Dusty Baker tried to land a managing gig for this season after being fired by the Reds, but the Nationals and several other teams weren’t interested and now the three-time Manager of the Year is sitting at home in California instead of going to spring training.
Baker talked to Mark Sheldon of MLB.com about what he’s been up to:
Hey, life goes on. I’m spending time with my son. It’s been nice watching him play basketball and now he’s getting ready for baseball. I’ve had eight months worth of honey-dos to make up. I’m trying not to think about baseball. It still hurts some. You find other avenues for the time. It’s still the offseason for me. I have no problems staying busy. If I have nothing, I make up something to do. My wife says I have eight part-time jobs. But none of them are paying, yet.
I like to imagine Baker walking around the house, tinkering with stuff from that honey-do list as his trademark toothpick dangles from his mouth. And it seems likely that he’ll be a popular midseason replacement candidate for any manager of contending teams that get off to rough starts.
Veteran utilityman Reid Brignac is in camp with the Astros on a minor league deal. The 31-year-old is close to being done as a major leaguer as he owns a career .219/.264/.309 triple-slash line across parts of nine seasons. In an effort to prolong his big league career, Brignac is now attempting to become a switch-hitter, MLB.com’s Brian McTaggart reports.
I’m going to try it out this year. It was something that I just thought long and hard about and I was like, ‘OK, I’m going to try and see how it goes.’ I used to switch-hit when I was younger off and on, nothing consistent. I could always handle the bat right-handed. I play golf right-handed, so I do a lot of things that way that feel natural.
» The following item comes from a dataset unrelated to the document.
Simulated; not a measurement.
{"material": "amorphous SiO₂/largely crystalline HfO₂ with an oxide layer of 75% Ba and 25% Yb", "family": "dipole layers between amorphous silica and largely crystalline hafnia", "design": {"dopant": "Yb", "codopant": "Ba", "share": 75}, "added_cations_1e14_per_cm2": {"Ba": 5.44, "Yb": 1.81}, "method": "Learned potentials made this structure. NEP89 quenched the two films, and PET-MAD relaxed them, and then, with every mass set to 25 u, melted the middle of the stack at 5000 K, held it at 3200 K for 4.5 ps, cooled it to 1400 K in 9 ps and then to 100 K, and relaxed it. r²SCAN in VASP at 420 eV (PAW, Γ point, dipole correction) then relaxed it for up to 12 steps, towards 0.12 eV/Å. Atoms tagged 0 stayed where the potentials put them, and those tagged 2 moved as one body. A threshold shift is the vacuum step of a blank, which is the same stack with a layer of HfO₂, less this stack's. The learned potential is poor for open 4f shells, so it melted Lu in place of Yb, and only the DFT relaxation tells the two apart. There Yb is trivalent, with its 4f electrons held in the core, so their levels are left out of the gap. Our DFT code has no PAW file of Eu, Gd or Yb with 4f in the core, so VASP calculated these cells. The undoped ones are our DFT code's.", "check_against_measurements": "This method missed its check: for six elements, differences between mean shifts were 0.32 V off, where 0.25 was allowed and predicting no change gives 0.44. That supports a large change's direction, and not its size. The other quantities are unchecked. No measured shift was compared for Ba. No measured shift was compared for Yb.", "limits": "There is no silicon channel, gate metal or fixed charge, and the layer was put at the interface by hand. The potentials have no explicit long-range electrostatics. PET-MAD's energies favour large dipoles more than r²SCAN's do, so it probably exaggerates differences between layers. The slab's free faces can set its gap. The melt's height is fixed by an assumed volume for each oxide, which the added thickness mostly repeats.", "note": "This is one small glass. Its step scatters from glass to glass by 0.6 to 1.2 V, depending on the layer, so only the mean of many is a prediction. A state's shares are of its weight inside VASP's PAW spheres, and another division would give other shares.", "zero_of_the_shifts": "The blank only adds HfO₂ to HfO₂, which should shift nothing, yet its vacuum step lies 0.26 ± 0.05 V from that of the stack with no layer, for an unknown cause. So the zero of these shifts is unsure by about that much, and those from the blank were mostly more negative than the measured ones.", "threshold_shift_of_all_cells_V": {"mean": -1.179, "standard_error": 0.086, "cells": 127, "mean_from_the_stack_with_no_layer": -0.911}, "r2SCAN": {"vacuum_step_hafnia_less_silica_eV": -1.939, "slab_gap_eV": 3.977, "highest_filled_state_shares": {"Si": 0.01, "O": 0.96, "Hf": 0.01, "Ba": 0.0, "Yb": 0.02}, "lowest_empty_state_shares": {"Si": 0.0, "O": 0.15, "Hf": 0.85, "Ba": 0.0, "Yb": 0.0}, "threshold_shift_V": 0.144, "largest_force_left_eV_per_angstrom": 0.097, "dopants": {"Ba": {"effective_coordination_number": 5.71, "oxygen_bond_angstrom": 2.727, "share_of_its_oxygens_on_Si": 0.54, "share_of_its_oxygens_on_Hf": 0.46}, "Yb": {"effective_coordination_number": 4.81, "oxygen_bond_angstrom": 2.166, "share_of_its_oxygens_on_Si": 0.8, "share_of_its_oxygens_on_Hf": 0.2}}, "Si_O_Si_bridges": 42, "oxygens_on_one_Si": 12, "O_O_bonds": 0}, "structure_from_the_learned_potentials": {"cell_angstrom": [10.5, 10.5, 29.0], "elements": "Si O O Si O O Si O O O O O O O O O O O Si Si O Si O O O O Si Si O O Si O O Si Si O Si O Si Si O O O O Si Si O O O O O O O Si Si O O O Si Si Si O O Si O O O Si O O O Si O O O O Hf O O O O Hf O O O O Hf O O O O O O Hf O Hf O O Hf O O O O Hf Hf Hf Hf Hf O Hf Hf Hf Hf O Hf Hf Hf O Hf O O O O Hf O Hf O O O O O O O O O O Hf O O Hf O Hf O O Ba Yb Ba Ba O Ba O O O Yb O O O Ba Ba O O", "tags": "00100110100011011001000010011011101100100111100001101101110010010111010111121121111211222212122221221222112121112122112211122111221212221122211211111111111111111", "positions_angstrom": [[9.808, 4.388, 5.848], [6.827, 3.411, 7.641], [9.882, 3.751, 10.25], [0.954, 9.727, 6.295], [6.502, 7.398, 5.299], [5.04, 6.724, 9.668], [2.97, 4.48, 8.97], [2.878, 5.903, 8.203], [8.49, 7.695, 9.618], [0.759, 0.532, 5.309], [5.803, 4.938, 5.851], [9.678, 7.114, 7.303], [5.423, 5.508, 12.125], [3.474, 2.022, 11.351], [9.866, 4.404, 7.462], [3.245, 8.433, 9.03], [7.505, 0.716, 11.705], [4.779, 7.23, 7.136], [6.358, 0.833, 6.283], [6.687, 1.331, 13.03], [8.28, 4.0, 5.453], [10.03, 7.358, 5.74], [0.396, 3.266, 5.355], [7.738, 0.859, 7.182], [6.168, 4.353, 9.992], [0.888, 8.255, 5.614], [6.811, 3.658, 6.045], [10.219, 3.238, 11.788], [5.549, 0.272, 13.434], [4.859, 0.7, 6.999], [0.094, 4.542, 8.981], [3.547, 7.941, 11.765], [3.777, 3.8, 13.251], [3.263, 0.778, 7.433], [5.786, 3.247, 8.878], [3.488, 4.843, 10.512], [3.914, 7.117, 8.479], [10.159, 9.804, 7.317], [2.726, 2.636, 12.647], [6.037, 6.415, 6.494], [4.265, 3.652, 8.46], [8.331, 8.311, 13.804], [5.585, 1.798, 9.627], [1.56, 3.762, 8.845], [5.054, 5.378, 10.553], [0.844, 1.93, 6.16], [7.196, 6.24, 7.653], [6.655, 10.052, 5.302], [10.175, 5.834, 5.173], [4.322, 10.116, 10.744], [0.393, 6.014, 9.549], [2.39, 1.992, 6.723], [9.389, 3.843, 13.009], [4.193, 1.149, 10.212], [7.415, 8.677, 5.696], [7.644, 1.7, 14.284], [10.025, 1.61, 11.684], [3.142, 1.018, 9.0], [9.21, 0.554, 7.829], [8.287, 7.394, 8.071], [9.012, 0.511, 11.1], [6.299, 2.237, 5.438], [8.869, 8.301, 5.052], [3.105, 8.951, 10.586], [10.222, 1.77, 7.359], [6.058, 2.786, 12.479], [2.455, 1.628, 13.845], [5.4, 4.144, 13.087], [7.6, 8.695, 7.338], [9.043, 0.441, 9.461], [2.43, 9.941, 6.963], [9.767, 8.702, 13.181], [4.647, 3.352, 18.402], [6.207, 0.134, 20.308], [6.183, 5.404, 20.181], [6.272, 9.057, 23.937], [6.641, 3.942, 18.507], [9.742, 5.391, 20.294], [2.774, 9.06, 23.939], [1.245, 0.545, 18.012], [6.089, 8.485, 16.742], [4.327, 7.536, 16.527], [6.377, 2.58, 20.008], [4.518, 6.654, 21.934], [6.876, 3.315, 16.706], [3.884, 7.134, 14.722], [4.517, 2.656, 23.511], [9.77, 6.618, 23.896], [1.02, 9.379, 22.126], [2.77, 3.805, 23.948], [1.03, 5.651, 18.144], [6.268, 1.364, 23.882], [2.768, 2.833, 19.929], [2.771, 10.494, 22.405], [1.012, 1.408, 21.926], [6.272, 10.495, 22.409], [4.516, 1.404, 21.925], [4.164, 5.932, 17.883], [9.772, 10.498, 22.412], [9.772, 9.062, 23.943], [0.722, 3.124, 18.597], [4.521, 9.377, 22.12], [8.021, 1.408, 21.929], [4.522, 7.91, 23.515], [1.106, 1.536, 19.769], [7.986, 1.26, 19.751], [1.018, 2.656, 23.516], [2.695, 4.218, 18.322], [6.265, 3.805, 23.938], [0.831, 6.801, 19.783], [8.092, 6.711, 19.822], [9.8, 4.445, 18.089], [8.023, 7.911, 23.516], [6.502, 7.919, 19.691], [6.268, 5.245, 22.415], [2.769, 5.246, 22.421], [4.598, 6.672, 19.779], [0.138, 9.478, 14.301], [1.021, 7.912, 23.521], [9.768, 1.366, 23.886], [9.668, 4.02, 16.202], [4.544, 0.488, 18.203], [7.979, 5.554, 18.172], [9.77, 5.248, 22.422], [8.024, 6.656, 21.933], [2.716, 9.749, 18.366], [9.823, 0.583, 20.273], [3.035, 9.067, 16.493], [8.021, 4.13, 22.128], [8.024, 9.379, 22.123], [2.805, 5.71, 20.221], [2.771, 6.617, 23.892], [7.744, 0.03, 18.149], [2.766, 1.363, 23.876], [1.02, 4.132, 22.134], [6.274, 6.615, 23.886], [6.038, 9.523, 18.541], [1.737, 8.415, 19.356], [4.516, 4.128, 22.123], [8.018, 2.659, 23.515], [9.768, 3.807, 23.948], [4.513, 1.782, 19.821], [2.803, 0.31, 20.243], [1.016, 6.659, 21.938], [2.273, 6.037, 12.994], [10.48, 7.879, 10.388], [2.794, 9.574, 13.838], [8.791, 8.842, 16.305], [4.266, 8.385, 18.776], [6.315, 8.502, 12.166], [2.608, 3.452, 16.567], [1.363, 3.444, 12.17], [0.085, 7.457, 12.482], [8.065, 3.687, 14.805], [1.572, 9.346, 10.722], [9.588, 7.754, 19.151], [8.544, 2.993, 18.872], [4.786, 2.227, 15.871], [0.725, 1.973, 15.806], [6.118, 4.521, 14.437], [9.436, 9.543, 11.707]]}, "structure_after_r2SCAN": {"cell_angstrom": [10.5, 10.5, 29.0], "elements": "Si O O Si O O Si O O O O O O O O O O O Si Si O Si O O O O Si Si O O Si O O Si Si O Si O Si Si O O O O Si Si O O O O O O O Si Si O O O Si Si Si O O Si O O O Si O O O Si O O O O Hf O O O O Hf O O O O Hf O O O O O O Hf O Hf O O Hf O O O O Hf Hf Hf Hf Hf O Hf Hf Hf Hf O Hf Hf Hf O Hf O O O O Hf O Hf O O O O O O O O O O Hf O O Hf O Hf O O Ba Yb Ba Ba O Ba O O O Yb O O O Ba Ba O O", "tags": "00100110100011011001000010011011101100100111100001101101110010010111010111121121111211222212122221221222112121112122112211122111221212221122211211111111111111111", "positions_angstrom": [[9.808, 4.388, 5.848], [6.827, 3.411, 7.641], [9.873, 3.709, 10.19], [0.954, 9.727, 6.295], [6.502, 7.398, 5.299], [5.032, 6.729, 9.652], [2.965, 4.476, 8.962], [2.878, 5.903, 8.203], [8.512, 7.675, 9.611], [0.759, 0.532, 5.309], [5.803, 4.938, 5.851], [9.678, 7.114, 7.303], [5.409, 5.564, 12.091], [3.56, 2.065, 11.303], [9.866, 4.404, 7.462], [3.239, 8.457, 8.969], [7.48, 0.796, 11.638], [4.779, 7.23, 7.136], [6.358, 0.833, 6.283], [6.74, 1.384, 12.997], [8.28, 4.0, 5.453], [10.03, 7.358, 5.74], [0.396, 3.266, 5.355], [7.738, 0.859, 7.182], [6.157, 4.339, 10.0], [0.888, 8.255, 5.614], [6.811, 3.658, 6.045], [10.236, 3.214, 11.713], [5.55, 0.406, 13.445], [4.859, 0.7, 6.999], [0.094, 4.541, 8.964], [3.393, 7.891, 11.65], [3.782, 3.83, 13.201], [3.263, 0.778, 7.433], [5.788, 3.238, 8.873], [3.483, 4.845, 10.504], [3.914, 7.117, 8.479], [10.159, 9.804, 7.317], [2.76, 2.662, 12.561], [6.037, 6.415, 6.494], [4.265, 3.652, 8.46], [8.309, 8.251, 13.783], [5.611, 1.772, 9.594], [1.557, 3.759, 8.825], [5.048, 5.387, 10.528], [0.844, 1.93, 6.16], [7.196, 6.24, 7.653], [6.655, 10.052, 5.302], [10.175, 5.834, 5.173], [4.283, 10.101, 10.768], [0.394, 6.001, 9.579], [2.39, 1.992, 6.723], [9.431, 3.876, 12.918], [4.228, 1.125, 10.192], [7.415, 8.677, 5.696], [7.789, 1.709, 14.184], [10.035, 1.587, 11.659], [3.153, 1.006, 9.0], [9.21, 0.554, 7.829], [8.287, 7.394, 8.071], [8.979, 0.517, 11.074], [6.299, 2.237, 5.438], [8.869, 8.301, 5.052], [3.053, 8.972, 10.508], [10.222, 1.77, 7.359], [6.147, 2.9, 12.55], [2.475, 1.636, 13.742], [5.391, 4.24, 13.082], [7.6, 8.695, 7.338], [9.036, 0.427, 9.447], [2.43, 9.941, 6.963], [9.694, 8.739, 13.137], [4.629, 3.471, 18.117], [6.205, 0.241, 19.986], [6.201, 5.525, 19.873], [6.277, 9.192, 23.589], [6.628, 4.024, 18.198], [9.751, 5.51, 19.963], [2.779, 9.194, 23.591], [1.276, 0.641, 17.691], [6.084, 8.62, 16.456], [4.371, 7.641, 16.235], [6.363, 2.67, 19.682], [4.524, 6.789, 21.587], [6.883, 3.247, 16.487], [4.09, 7.309, 14.39], [4.522, 2.791, 23.163], [9.776, 6.753, 23.548], [1.026, 9.513, 21.778], [2.776, 3.939, 23.601], [1.034, 5.739, 17.824], [6.273, 1.498, 23.534], [2.756, 2.915, 19.607], [2.776, 10.628, 22.058], [1.018, 1.543, 21.578], [6.278, 10.629, 22.061], [4.522, 1.538, 21.577], [4.194, 6.042, 17.575], [9.777, 10.633, 22.064], [9.777, 9.196, 23.596], [0.71, 3.216, 18.313], [4.527, 9.511, 21.772], [8.026, 1.542, 21.582], [4.528, 8.045, 23.168], [1.109, 1.622, 19.44], [7.985, 1.382, 19.438], [1.023, 2.791, 23.168], [2.684, 4.3, 18.013], [6.271, 3.94, 23.591], [0.845, 6.889, 19.448], [8.084, 6.792, 19.485], [9.802, 4.533, 17.82], [8.029, 8.045, 23.168], [6.536, 8.015, 19.318], [6.274, 5.379, 22.067], [2.774, 5.38, 22.073], [4.613, 6.775, 19.447], [0.014, 9.61, 14.237], [1.026, 8.047, 23.173], [9.774, 1.5, 23.538], [9.672, 4.11, 15.95], [4.531, 0.583, 17.884], [7.969, 5.628, 17.848], [9.776, 5.383, 22.074], [8.029, 6.791, 21.586], [2.726, 9.834, 18.059], [9.822, 0.692, 19.94], [2.996, 9.085, 16.213], [8.027, 4.265, 21.781], [8.03, 9.514, 21.776], [2.809, 5.825, 19.892], [2.776, 6.752, 23.544], [7.727, 0.162, 17.855], [2.772, 1.498, 23.529], [1.025, 4.266, 21.786], [6.279, 6.749, 23.538], [6.035, 9.648, 18.238], [1.71, 8.511, 19.01], [4.521, 4.262, 21.776], [8.024, 2.793, 23.168], [9.773, 3.942, 23.6], [4.502, 1.89, 19.494], [2.806, 0.405, 19.919], [1.022, 6.794, 21.59], [2.203, 6.015, 12.902], [10.474, 7.908, 10.35], [2.54, 9.594, 13.614], [8.874, 8.905, 16.242], [4.276, 8.504, 18.508], [6.029, 8.401, 12.558], [2.565, 3.537, 16.283], [1.386, 3.429, 12.068], [0.129, 7.555, 12.485], [8.024, 3.748, 14.638], [1.535, 9.435, 10.639], [9.587, 7.818, 18.798], [8.549, 3.117, 18.621], [4.717, 2.202, 15.626], [0.607, 2.014, 15.51], [6.076, 4.69, 14.428], [9.375, 9.547, 11.678]]}, "run_times": ["melt and quench of 2 cells with the learned potential PET-MAD, 64 runs (161 atoms): 2,278 to 5,481 s each on 4 vCPUs (AMD EPYC, Intel Xeon).", "r²SCAN relaxation in VASP, 127 runs (161 atoms): 1,347 to 9,140 s each on 16 vCPUs (AMD EPYC, Intel Xeon).", "HSE06 single point in VASP, 4 runs (161 atoms): 1,898 to 2,344 s each on 16 vCPUs (AMD EPYC)."]}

I just want to get to the point where I’m trying to stay in games, not get pinch-hit for, not starting games because a lefty is starting. … That could help me stay in the games longer. I’m trying to add a new element. I play multiple positions and now if I can switch hit and be consistent at it, then that can only help me.
As Brignac mentions, he’s also verstile. He’s a shortstop by trade, but has also logged plenty of innings at second base and third base, and has occasionally played corner outfield.
There aren’t any examples — at least that I can think of — where players began switch-hitting late in their careers and actually succeeding in the major leagues. As the saying goes, you can’t teach an old dog new tricks. But here’s hoping Brignac bucks the trend.
Angels shortstop Andrelton Simmons fell off the map a bit last year due to a combination of the Angels’ mediocrity, Simmons’ lack of offense, and a month-plus of missed action due to a torn ligament in his left thumb.
Simmons is still as good and as smart as ever on defense. That was on full display Monday when the Angels hosted the Padres for an afternoon spring exhibition.
With a runner on first base and nobody out in the top of the second inning, Carlos Asuaje grounded a 2-0 J.C. Ramirez fastball to right field. The runner, Hunter Renfroe, advanced to third base. Meanwhile, Asuaje wandered a little too far off the first base bag. Simmons cut off the throw to first base, spun around and fired to Luis Valbuena at first base. Valbuena swiped the tag on Asuaje for the first out of the inning.